_The task_
Write out the entries below once more, exactly.

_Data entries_
Hf1 O8 Ti1 Zr2 (P-42m), -2% strain applied along the [001] axis by optB88-vdW => theoretical band gap 3.29 eV
Cd1 Cl6 Sn1, isolated sheet by MACE-MPA-0 (machine-learned potential) => lowest optical phonon at the zone centre (negative if imaginary) 46.22 cm⁻¹
TiIn3O6 (R3), +2.4% uniaxial strain along [11-20] by SevenNet-l3i5 (machine-learned potential) => energy relative to the unstrained cell 3.168 meV/atom, uniaxial stress, positive in tension 3.366 GPa
Ga5InN6 (P3m1), +1% biaxial strain in the (0001) plane by PBE+D3 => hole mass (harmonic mean over directions) 0.533 m_e
Mn1 S5 Zn4 (P3m1), P3m1 atomic arrangement with 10% mixed pairs by GGA-PBE => largest spin moment on one atom 4.232 μB, energy relative to the P3m1 order with 20% unlike pairs 3.024 meV/atom
defect chalcopyrite zinc gallium sulfide, +0.5% strain applied along the [100] axis by GGA-PBEsol => electron effective mass 0.22 m_e
ZrSiO4 (zirconium orthosilicate) (Pmc21) by GGA-PBEsol => volume 17.1 Å³/atom [lab value: ZrSiO4 (I41/amd): volume 10.94 Å³/atom (diffraction)]
BSb (F-43m) by GW (G₀W₀@PBE) => theoretical band gap 1.17 eV
Mo7 Si8 Zr1 (Pmmm) by DFT-LDA => density of states within about 0.4 eV of the Fermi level 0.677 states/eV per atom
chalcopyrite zinc tin diphosphide (I-42d) by HSE => theoretical smallest direct gap 1.755 eV [lab value: band gap 1.66 eV]
Cd1 Cu2 O4 Sn1 (P312), biaxially strained by +1% in the (10-10) plane by MACE-MPA-0 (machine-learned potential) => volume 14.7 Å³/atom
Ga4 Ni3 Pt1 (R3) by MACE-MPA-0 (machine-learned potential) => formation energy -0.47 eV/atom
Al1 N2 Sc1 (R-3m) by GGA-PBE (remark: without LO-TO splitting) => highest zone-center phonon 668 cm-1
Ba1 O6 Pb1 Ru1 Sr1 (I-4) by HSEsol => theoretical band gap 0.00 eV
In (Fm-3m) by GGA-PBE => density of states within about 0.2 eV of the Fermi level 0.478 states/eV per atom, mean Fermi velocity 13.81 10⁵ m/s, shear modulus (Hill average) 3.03 GPa, Young's modulus (Hill average) 8.82 GPa, elastic constant C11 35.90 GPa, elastic constant C12 35.07 GPa [lab value: In (A6 (tetragonal), I4/mmm): shear modulus 3.63 GPa; In (I4/mmm): Young's modulus 10.8 GPa (annealed)]
Mn5Si3-type pentaniobium trisilicide, at a pressure of 6 GPa by GGA-PBE => change in volume -2.983 %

_Exercise result_
Hf1 O8 Ti1 Zr2 (P-42m), -2% strain applied along the [001] axis by optB88-vdW => theoretical band gap 3.29 eV
Cd1 Cl6 Sn1, isolated sheet by MACE-MPA-0 (machine-learned potential) => lowest optical phonon at the zone centre (negative if imaginary) 46.22 cm⁻¹
TiIn3O6 (R3), +2.4% uniaxial strain along [11-20] by SevenNet-l3i5 (machine-learned potential) => energy relative to the unstrained cell 3.168 meV/atom, uniaxial stress, positive in tension 3.366 GPa
Ga5InN6 (P3m1), +1% biaxial strain in the (0001) plane by PBE+D3 => hole mass (harmonic mean over directions) 0.533 m_e
Mn1 S5 Zn4 (P3m1), P3m1 atomic arrangement with 10% mixed pairs by GGA-PBE => largest spin moment on one atom 4.232 μB, energy relative to the P3m1 order with 20% unlike pairs 3.024 meV/atom
defect chalcopyrite zinc gallium sulfide, +0.5% strain applied along the [100] axis by GGA-PBEsol => electron effective mass 0.22 m_e
ZrSiO4 (zirconium orthosilicate) (Pmc21) by GGA-PBEsol => volume 17.1 Å³/atom [lab value: ZrSiO4 (I41/amd): volume 10.94 Å³/atom (diffraction)]
BSb (F-43m) by GW (G₀W₀@PBE) => theoretical band gap 1.17 eV
Mo7 Si8 Zr1 (Pmmm) by DFT-LDA => density of states within about 0.4 eV of the Fermi level 0.677 states/eV per atom
chalcopyrite zinc tin diphosphide (I-42d) by HSE => theoretical smallest direct gap 1.755 eV [lab value: band gap 1.66 eV]
Cd1 Cu2 O4 Sn1 (P312), biaxially strained by +1% in the (10-10) plane by MACE-MPA-0 (machine-learned potential) => volume 14.7 Å³/atom
Ga4 Ni3 Pt1 (R3) by MACE-MPA-0 (machine-learned potential) => formation energy -0.47 eV/atom
Al1 N2 Sc1 (R-3m) by GGA-PBE (remark: without LO-TO splitting) => highest zone-center phonon 668 cm-1
Ba1 O6 Pb1 Ru1 Sr1 (I-4) by HSEsol => theoretical band gap 0.00 eV
In (Fm-3m) by GGA-PBE => density of states within about 0.2 eV of the Fermi level 0.478 states/eV per atom, mean Fermi velocity 13.81 10⁵ m/s, shear modulus (Hill average) 3.03 GPa, Young's modulus (Hill average) 8.82 GPa, elastic constant C11 35.90 GPa, elastic constant C12 35.07 GPa [lab value: In (A6 (tetragonal), I4/mmm): shear modulus 3.63 GPa; In (I4/mmm): Young's modulus 10.8 GPa (annealed)]
Mn5Si3-type pentaniobium trisilicide, at a pressure of 6 GPa by GGA-PBE => change in volume -2.983 %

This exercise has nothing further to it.